**WHAT THE EXERCISE ASKS:** The lines from the start of the records below through the line containing "Cd6S2SeTe3 (P3m1), relaxed in SOGGA11" are to be copied exactly, both ends included, with nothing added.

**MATERIAL SUPPLIED:**
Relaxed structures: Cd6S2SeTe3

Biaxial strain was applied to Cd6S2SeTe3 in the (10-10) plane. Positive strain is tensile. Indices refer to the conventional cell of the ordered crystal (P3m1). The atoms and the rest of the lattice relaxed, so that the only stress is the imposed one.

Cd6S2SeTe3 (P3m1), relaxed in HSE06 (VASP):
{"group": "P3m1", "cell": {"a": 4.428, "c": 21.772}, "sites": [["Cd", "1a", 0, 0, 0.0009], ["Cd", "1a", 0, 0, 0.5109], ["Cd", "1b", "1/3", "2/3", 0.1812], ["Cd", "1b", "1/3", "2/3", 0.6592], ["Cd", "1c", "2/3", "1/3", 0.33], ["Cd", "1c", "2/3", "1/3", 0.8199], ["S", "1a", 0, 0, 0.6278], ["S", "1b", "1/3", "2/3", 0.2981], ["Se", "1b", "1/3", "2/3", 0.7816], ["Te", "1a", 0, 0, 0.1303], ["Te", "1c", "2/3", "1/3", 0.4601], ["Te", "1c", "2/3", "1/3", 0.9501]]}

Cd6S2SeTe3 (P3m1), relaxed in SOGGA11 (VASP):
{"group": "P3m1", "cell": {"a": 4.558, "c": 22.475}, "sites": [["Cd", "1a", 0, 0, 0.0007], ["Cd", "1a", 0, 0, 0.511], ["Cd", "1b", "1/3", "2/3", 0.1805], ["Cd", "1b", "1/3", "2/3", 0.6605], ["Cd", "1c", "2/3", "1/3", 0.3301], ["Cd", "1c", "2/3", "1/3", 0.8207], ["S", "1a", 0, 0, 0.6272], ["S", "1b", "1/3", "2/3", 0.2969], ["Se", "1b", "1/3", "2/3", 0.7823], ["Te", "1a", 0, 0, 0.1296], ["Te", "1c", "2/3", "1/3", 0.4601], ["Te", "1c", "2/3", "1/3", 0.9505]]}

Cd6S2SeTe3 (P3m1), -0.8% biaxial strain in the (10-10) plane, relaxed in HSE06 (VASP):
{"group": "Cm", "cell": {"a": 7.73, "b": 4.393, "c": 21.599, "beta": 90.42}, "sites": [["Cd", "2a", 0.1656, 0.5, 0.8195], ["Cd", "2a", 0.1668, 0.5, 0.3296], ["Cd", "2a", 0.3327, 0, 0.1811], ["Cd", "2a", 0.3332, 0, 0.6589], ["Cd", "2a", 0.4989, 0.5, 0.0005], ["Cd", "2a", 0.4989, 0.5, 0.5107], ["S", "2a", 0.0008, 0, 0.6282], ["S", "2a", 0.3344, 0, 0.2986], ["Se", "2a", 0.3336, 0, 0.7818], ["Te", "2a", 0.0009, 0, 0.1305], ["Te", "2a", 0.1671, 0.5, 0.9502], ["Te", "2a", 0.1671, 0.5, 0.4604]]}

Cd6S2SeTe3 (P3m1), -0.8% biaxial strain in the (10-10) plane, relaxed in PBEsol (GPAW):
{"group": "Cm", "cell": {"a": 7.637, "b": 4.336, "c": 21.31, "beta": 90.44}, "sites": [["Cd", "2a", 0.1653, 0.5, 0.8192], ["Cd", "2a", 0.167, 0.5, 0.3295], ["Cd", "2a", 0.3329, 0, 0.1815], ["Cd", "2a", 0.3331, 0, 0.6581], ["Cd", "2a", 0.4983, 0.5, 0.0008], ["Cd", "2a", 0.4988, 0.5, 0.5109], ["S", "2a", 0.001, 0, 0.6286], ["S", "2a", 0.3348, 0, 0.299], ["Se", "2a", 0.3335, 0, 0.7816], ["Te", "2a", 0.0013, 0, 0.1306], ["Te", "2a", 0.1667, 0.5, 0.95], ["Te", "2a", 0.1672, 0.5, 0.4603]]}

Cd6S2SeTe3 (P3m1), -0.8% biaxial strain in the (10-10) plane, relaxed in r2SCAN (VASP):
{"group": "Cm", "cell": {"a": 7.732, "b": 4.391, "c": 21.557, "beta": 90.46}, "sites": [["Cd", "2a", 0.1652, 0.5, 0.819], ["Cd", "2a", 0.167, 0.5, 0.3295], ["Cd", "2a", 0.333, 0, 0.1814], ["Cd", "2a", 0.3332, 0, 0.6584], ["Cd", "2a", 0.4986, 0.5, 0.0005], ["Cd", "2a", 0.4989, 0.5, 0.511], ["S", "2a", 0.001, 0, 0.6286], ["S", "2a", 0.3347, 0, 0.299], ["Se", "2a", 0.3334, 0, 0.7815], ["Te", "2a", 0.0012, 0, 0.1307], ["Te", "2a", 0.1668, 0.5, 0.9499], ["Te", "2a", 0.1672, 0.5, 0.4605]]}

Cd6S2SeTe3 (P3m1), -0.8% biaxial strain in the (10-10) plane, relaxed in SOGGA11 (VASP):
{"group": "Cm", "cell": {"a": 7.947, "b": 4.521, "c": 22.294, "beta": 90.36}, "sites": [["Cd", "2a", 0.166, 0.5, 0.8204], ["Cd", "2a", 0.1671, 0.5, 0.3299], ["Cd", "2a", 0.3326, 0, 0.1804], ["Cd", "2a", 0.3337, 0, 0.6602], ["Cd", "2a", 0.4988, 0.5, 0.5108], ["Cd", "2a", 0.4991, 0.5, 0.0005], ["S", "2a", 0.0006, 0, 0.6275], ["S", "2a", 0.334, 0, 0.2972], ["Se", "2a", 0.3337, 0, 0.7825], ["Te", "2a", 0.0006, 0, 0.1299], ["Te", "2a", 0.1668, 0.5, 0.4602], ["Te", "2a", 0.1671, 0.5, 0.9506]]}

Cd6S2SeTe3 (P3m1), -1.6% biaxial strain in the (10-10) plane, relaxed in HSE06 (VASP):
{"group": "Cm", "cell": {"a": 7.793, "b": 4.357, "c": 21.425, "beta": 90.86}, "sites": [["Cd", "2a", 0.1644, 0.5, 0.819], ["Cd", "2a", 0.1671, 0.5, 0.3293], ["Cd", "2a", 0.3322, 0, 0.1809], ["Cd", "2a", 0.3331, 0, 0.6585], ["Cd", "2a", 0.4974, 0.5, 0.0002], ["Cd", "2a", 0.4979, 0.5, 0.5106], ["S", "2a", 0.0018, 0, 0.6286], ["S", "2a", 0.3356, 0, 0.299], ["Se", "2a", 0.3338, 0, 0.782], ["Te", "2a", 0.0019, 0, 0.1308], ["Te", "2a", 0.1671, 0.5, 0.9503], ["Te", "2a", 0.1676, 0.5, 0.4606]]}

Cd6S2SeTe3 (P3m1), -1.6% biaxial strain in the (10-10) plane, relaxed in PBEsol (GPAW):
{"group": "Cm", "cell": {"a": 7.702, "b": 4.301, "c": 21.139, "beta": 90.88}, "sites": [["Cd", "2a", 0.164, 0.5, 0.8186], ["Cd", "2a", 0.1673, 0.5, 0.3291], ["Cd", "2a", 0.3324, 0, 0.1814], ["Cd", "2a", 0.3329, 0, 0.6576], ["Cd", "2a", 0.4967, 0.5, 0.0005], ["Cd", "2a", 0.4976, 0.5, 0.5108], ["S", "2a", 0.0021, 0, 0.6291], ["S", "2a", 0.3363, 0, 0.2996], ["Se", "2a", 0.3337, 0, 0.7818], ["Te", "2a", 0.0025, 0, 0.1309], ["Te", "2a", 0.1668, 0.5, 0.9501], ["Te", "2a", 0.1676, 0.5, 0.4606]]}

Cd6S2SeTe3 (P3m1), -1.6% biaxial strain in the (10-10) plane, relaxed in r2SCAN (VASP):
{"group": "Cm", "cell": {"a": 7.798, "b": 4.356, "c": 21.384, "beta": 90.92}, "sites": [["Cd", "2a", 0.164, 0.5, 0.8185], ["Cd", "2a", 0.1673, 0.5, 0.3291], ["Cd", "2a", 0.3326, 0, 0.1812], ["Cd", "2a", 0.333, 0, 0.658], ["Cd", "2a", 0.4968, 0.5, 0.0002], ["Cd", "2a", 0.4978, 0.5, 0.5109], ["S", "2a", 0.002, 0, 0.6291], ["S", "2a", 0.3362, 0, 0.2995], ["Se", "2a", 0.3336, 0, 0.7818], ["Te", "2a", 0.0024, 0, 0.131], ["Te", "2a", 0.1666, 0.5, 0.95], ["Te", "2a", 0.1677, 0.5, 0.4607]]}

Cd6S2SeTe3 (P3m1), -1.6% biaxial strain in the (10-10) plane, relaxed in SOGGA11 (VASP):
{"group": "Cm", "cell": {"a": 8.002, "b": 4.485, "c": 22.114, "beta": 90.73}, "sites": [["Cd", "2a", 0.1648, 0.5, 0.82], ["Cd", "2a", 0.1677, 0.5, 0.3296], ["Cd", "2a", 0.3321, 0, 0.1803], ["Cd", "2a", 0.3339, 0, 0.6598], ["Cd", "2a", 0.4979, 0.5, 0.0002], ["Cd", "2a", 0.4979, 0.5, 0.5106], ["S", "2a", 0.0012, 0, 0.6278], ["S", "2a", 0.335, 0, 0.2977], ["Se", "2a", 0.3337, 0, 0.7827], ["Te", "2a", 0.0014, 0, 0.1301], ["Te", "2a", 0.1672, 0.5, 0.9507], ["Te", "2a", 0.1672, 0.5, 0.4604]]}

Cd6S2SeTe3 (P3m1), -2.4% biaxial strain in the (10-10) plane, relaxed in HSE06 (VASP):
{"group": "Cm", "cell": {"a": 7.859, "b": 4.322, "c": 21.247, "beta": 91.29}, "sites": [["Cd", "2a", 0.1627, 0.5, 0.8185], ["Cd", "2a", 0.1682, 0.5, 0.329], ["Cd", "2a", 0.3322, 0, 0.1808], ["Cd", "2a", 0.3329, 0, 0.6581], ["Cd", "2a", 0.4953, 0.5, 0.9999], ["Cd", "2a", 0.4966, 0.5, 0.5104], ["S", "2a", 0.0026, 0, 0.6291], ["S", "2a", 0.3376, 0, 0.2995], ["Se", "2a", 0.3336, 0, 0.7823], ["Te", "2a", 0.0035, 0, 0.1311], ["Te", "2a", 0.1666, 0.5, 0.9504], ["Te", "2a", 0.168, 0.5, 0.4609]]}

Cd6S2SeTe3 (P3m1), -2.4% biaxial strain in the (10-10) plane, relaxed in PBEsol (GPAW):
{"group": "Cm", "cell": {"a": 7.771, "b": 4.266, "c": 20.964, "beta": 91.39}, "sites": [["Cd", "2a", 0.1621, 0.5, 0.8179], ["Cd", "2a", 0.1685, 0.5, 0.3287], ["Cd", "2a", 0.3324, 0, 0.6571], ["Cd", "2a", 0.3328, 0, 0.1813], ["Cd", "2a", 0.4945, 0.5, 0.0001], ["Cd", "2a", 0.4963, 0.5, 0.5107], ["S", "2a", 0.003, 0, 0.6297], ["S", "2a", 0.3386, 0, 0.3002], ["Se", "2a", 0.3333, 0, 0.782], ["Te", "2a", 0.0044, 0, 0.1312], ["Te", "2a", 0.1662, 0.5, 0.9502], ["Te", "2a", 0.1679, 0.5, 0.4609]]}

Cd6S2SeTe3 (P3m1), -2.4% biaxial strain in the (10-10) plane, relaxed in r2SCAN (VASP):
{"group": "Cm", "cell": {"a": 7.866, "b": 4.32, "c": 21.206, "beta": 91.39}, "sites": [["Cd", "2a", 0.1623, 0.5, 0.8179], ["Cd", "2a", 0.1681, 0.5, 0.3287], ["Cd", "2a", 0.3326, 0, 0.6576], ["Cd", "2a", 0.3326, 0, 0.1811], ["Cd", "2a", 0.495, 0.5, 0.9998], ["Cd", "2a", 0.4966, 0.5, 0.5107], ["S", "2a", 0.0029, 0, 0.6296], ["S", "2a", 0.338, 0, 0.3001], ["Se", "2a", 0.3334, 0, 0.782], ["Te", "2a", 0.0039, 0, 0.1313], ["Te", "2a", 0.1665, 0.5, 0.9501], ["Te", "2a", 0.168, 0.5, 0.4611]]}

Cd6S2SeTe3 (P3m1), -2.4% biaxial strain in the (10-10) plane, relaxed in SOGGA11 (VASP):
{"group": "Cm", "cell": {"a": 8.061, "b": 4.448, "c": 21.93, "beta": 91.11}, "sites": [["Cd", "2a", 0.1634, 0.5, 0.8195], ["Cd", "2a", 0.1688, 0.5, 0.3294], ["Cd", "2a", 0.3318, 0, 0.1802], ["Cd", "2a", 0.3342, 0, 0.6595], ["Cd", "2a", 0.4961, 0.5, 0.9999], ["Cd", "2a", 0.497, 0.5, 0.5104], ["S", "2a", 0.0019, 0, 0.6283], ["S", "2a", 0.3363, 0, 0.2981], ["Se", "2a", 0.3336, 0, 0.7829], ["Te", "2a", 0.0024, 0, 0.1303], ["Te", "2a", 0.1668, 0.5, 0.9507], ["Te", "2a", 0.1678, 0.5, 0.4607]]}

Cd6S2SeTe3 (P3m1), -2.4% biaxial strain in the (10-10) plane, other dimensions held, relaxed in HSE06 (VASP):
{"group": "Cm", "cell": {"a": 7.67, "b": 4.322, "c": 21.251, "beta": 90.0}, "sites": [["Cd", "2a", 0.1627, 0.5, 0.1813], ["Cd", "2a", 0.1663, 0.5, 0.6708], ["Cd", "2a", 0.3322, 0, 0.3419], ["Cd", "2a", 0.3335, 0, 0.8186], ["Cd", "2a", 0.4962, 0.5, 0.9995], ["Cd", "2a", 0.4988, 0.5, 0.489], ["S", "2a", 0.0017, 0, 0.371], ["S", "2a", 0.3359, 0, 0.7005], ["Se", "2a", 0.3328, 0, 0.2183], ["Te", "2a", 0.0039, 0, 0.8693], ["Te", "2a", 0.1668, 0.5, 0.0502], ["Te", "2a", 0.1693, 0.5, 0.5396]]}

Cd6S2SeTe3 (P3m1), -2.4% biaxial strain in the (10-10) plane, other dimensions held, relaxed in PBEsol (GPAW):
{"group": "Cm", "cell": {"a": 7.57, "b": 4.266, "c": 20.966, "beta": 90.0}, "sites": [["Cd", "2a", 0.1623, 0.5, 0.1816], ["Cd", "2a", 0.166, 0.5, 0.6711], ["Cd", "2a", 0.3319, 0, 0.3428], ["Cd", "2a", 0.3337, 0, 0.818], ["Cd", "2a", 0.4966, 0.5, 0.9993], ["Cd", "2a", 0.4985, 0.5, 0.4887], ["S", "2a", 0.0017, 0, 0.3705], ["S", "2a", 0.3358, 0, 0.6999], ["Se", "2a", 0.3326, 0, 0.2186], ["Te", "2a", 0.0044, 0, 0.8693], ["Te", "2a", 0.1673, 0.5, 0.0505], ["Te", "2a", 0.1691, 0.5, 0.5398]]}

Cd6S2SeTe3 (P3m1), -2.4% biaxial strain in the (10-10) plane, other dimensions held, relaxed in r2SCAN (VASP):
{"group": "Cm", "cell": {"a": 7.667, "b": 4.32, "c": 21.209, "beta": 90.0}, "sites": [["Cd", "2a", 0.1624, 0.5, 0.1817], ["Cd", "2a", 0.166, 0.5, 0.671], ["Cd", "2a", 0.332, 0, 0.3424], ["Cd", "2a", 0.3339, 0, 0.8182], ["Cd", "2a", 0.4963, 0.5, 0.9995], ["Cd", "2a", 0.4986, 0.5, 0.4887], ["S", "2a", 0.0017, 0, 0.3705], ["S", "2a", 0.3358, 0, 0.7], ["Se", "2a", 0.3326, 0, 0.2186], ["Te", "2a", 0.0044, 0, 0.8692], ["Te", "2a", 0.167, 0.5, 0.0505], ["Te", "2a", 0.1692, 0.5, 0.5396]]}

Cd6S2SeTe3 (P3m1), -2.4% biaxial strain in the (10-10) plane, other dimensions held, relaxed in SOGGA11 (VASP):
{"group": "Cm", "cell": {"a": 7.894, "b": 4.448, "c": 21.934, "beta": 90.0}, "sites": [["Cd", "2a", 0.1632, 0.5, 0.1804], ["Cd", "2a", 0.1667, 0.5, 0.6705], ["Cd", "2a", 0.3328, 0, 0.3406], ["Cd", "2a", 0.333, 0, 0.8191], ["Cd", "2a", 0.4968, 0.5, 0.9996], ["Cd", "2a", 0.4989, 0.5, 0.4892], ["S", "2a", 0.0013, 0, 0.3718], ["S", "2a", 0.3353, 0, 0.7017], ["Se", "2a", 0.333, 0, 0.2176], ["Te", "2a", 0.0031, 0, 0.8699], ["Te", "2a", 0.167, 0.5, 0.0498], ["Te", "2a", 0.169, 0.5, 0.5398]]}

**YOUR RESPONSE:**
Relaxed structures: Cd6S2SeTe3

Biaxial strain was applied to Cd6S2SeTe3 in the (10-10) plane. Positive strain is tensile. Indices refer to the conventional cell of the ordered crystal (P3m1). The atoms and the rest of the lattice relaxed, so that the only stress is the imposed one.

Cd6S2SeTe3 (P3m1), relaxed in HSE06 (VASP):
{"group": "P3m1", "cell": {"a": 4.428, "c": 21.772}, "sites": [["Cd", "1a", 0, 0, 0.0009], ["Cd", "1a", 0, 0, 0.5109], ["Cd", "1b", "1/3", "2/3", 0.1812], ["Cd", "1b", "1/3", "2/3", 0.6592], ["Cd", "1c", "2/3", "1/3", 0.33], ["Cd", "1c", "2/3", "1/3", 0.8199], ["S", "1a", 0, 0, 0.6278], ["S", "1b", "1/3", "2/3", 0.2981], ["Se", "1b", "1/3", "2/3", 0.7816], ["Te", "1a", 0, 0, 0.1303], ["Te", "1c", "2/3", "1/3", 0.4601], ["Te", "1c", "2/3", "1/3", 0.9501]]}

Cd6S2SeTe3 (P3m1), relaxed in SOGGA11 (VASP):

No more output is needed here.